|
Also, I am going to go out on a limb here and guess that R's `read.csv` doesn't do what one hopes it would when fed this CSV: 10,3,Brian,"You mean like the time you had tea with
Mohammad, the prophet of the Muslim faith?
Peter:
Come on, Mohammad, let's get some tea.
Mr. T:
Try my ""Mr. T. ...tea.""
"
Well, it seems people are not understanding the problem with this line. Here is the screenshot of the original script: http://imgur.com/pcu5N2U Brian: You mean like the time you had tea with Mohammad, the prophet of the Muslim faith? [flashback #3]
Peter: Come on, Mohammad, let's get some tea. [Mohammad is covered by a black box with the words "IMAGE CENSORED BY FOX" printed several times from top to bottom inside the box. They stop at a tea stand.]
Mr. T: Try my "Mr.
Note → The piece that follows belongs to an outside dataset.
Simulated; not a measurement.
{"series": "Adsorption of compounds of Hf on bare monoclinic ZrO₂(-111)", "what_changes": "the ligands", "about": "These values are gathered from the members' own records, and the series may have further members that aren't given here. A pair of members is compared in the methods that have both. The methods disagree on it if two put it in opposite orders, each by more than any stated margin, and it's otherwise too close to tell if one is within that margin. Signs are counted likewise. A percentage is null where the mean size is within the margin. Agreement between methods doesn't show that they're right.", "quantities": [{"quantity": "adsorption energy, in eV", "methods_and_checks": ["Plane-wave PAW DFT, with one adsorbate in a periodic slab's cell. A learned potential proposed the poses, r²SCAN+rVV10 relaxed the best, and the other functionals took its lowest structure, which they relaxed again on metals and left as it was elsewhere, so another form may be lower in them. Each value is for the lowest structure found in which the adsorbate stays whole, counted from the clean slab and the free adsorbate, and is negative for binding. A member that reacted in every start has no such value, and is missing. Reactions weren't searched for and no barrier was calculated, so a member with no remark on a lower product may be only metastable too. Members can also differ in their cell, as each one's coverage shows, and unlike surfaces in their slab's thickness and in how fully they're ended."], "members": [{"member": "HfCl4", "note": "0.8 per nm²; Hf bonded to the surface's O at 1.99 Å, with 1 Hf–Cl bond much stretched; its class is unchecked against measurements; its own record has a doubt", "r²SCAN+rVV10": -3.42, "rev-vdW-DF2": -2.88, "RPBE-D3": -2.45, "HSE06-D3": -3.71, "ωB97M-V": -3.7}, {"member": "Hf(NMe2)4", "note": "0.8 per nm²; Hf bonded to the surface's O at 2.17 Å; its class is unchecked against measurements", "r²SCAN+rVV10": -3.73, "rev-vdW-DF2": -3.08, "RPBE-D3": -2.98, "HSE06-D3": -3.98, "ωB97M-V": -4.11}, {"member": "HfCp(NMe2)3", "note": "0.8 per nm²; Hf bonded to the surface's O at 2.17 Å; its class is unchecked against measurements", "r²SCAN+rVV10": -2.69, "rev-vdW-DF2": -2.08, "RPBE-D3": -1.9, "HSE06-D3": -2.97, "ωB97M-V": -3.09}, {"member": "Hf(NEtMe)4", "note": "0.8 per nm²; Hf bonded to the surface's O at 2.15 Å; its class is unchecked against measurements", "r²SCAN+rVV10": -3.62, "rev-vdW-DF2": -2.97, "RPBE-D3": -2.93, "HSE06-D3": -3.95, "ωB97M-V": -4.03}], "agreement": {"margin": 0.05, "all methods": {"on_each_member's_sign": {"agree": 4, "disagree": 0}, "on_each_pair's_order": {"agree": 5, "disagree": 0, "too_close_to_tell": 1}}, "rev-vdW-DF2 against r²SCAN+rVV10": {"on_each_member's_sign": {"agree": 4, "disagree": 0}, "on_each_pair's_order": {"agree": 6, "disagree": 0}, "mean_difference": 0.612, "mean_absolute_difference_as_percent_of_the_mean_size": 18.2, "mean_absolute_difference_in_changes_between_members_as_percent_of_their_mean_size": 11.1}, "RPBE-D3 against r²SCAN+rVV10": {"on_each_member's_sign": {"agree": 4, "disagree": 0}, "on_each_pair's_order": {"agree": 5, "disagree": 0, "too_close_to_tell": 1}, "mean_difference": 0.8, "mean_absolute_difference_as_percent_of_the_mean_size": 23.8, "mean_absolute_difference_in_changes_between_members_as_percent_of_their_mean_size": 26.5}, "HSE06-D3 against r²SCAN+rVV10": {"on_each_member's_sign": {"agree": 4, "disagree": 0}, "on_each_pair's_order": {"agree": 5, "disagree": 0, "too_close_to_tell": 1}, "mean_difference": -0.288, "mean_absolute_difference_as_percent_of_the_mean_size": 8.5, "mean_absolute_difference_in_changes_between_members_as_percent_of_their_mean_size": 7.5}, "ωB97M-V against r²SCAN+rVV10": {"on_each_member's_sign": {"agree": 4, "disagree": 0}, "on_each_pair's_order": {"agree": 6, "disagree": 0}, "mean_difference": -0.368, "mean_absolute_difference_as_percent_of_the_mean_size": 10.9, "mean_absolute_difference_in_changes_between_members_as_percent_of_their_mean_size": 12.3}}}]}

T. ...tea." [squints]
There, three characters speak.However, R's read.csv will assign all three characters' speech to Brian: http://imgur.com/gLpPKdl > x[596, ]
Season Episode Character
596 10 3 Brian
Line
596 You mean like the time you had tea with Mohammad, the prophet of the Muslim faith? \nPeter:\nCome on, Mohammad, let's get some tea. \n
> x[597,]
Season Episode Character
597 10 3 Brian
Line
597 You mean like the time you had tea with Mohammad, the prophet of the Muslim faith? \nPeter:\nCome on, Mohammad, let's get some tea. \nMr. T:\nTry my "Mr. T. ...tea." \n
as well as seemingly duplicating part of the conversation.PS: In addition, both Muhammad and Mohammad appear, presumably under-counting the references to the prophet. |
The data sources are CSVs in this repository: https://github.com/BobAdamsEE/SouthParkData/
Looks like all the data is preprocessed, with everyone mostly having only 1 line. (Actually, it appears the line you note in 10-3 is broken!) You can make an argument that the script isn't processed correctly, but that's beyond the scope of the analysis, although a note might be helpful.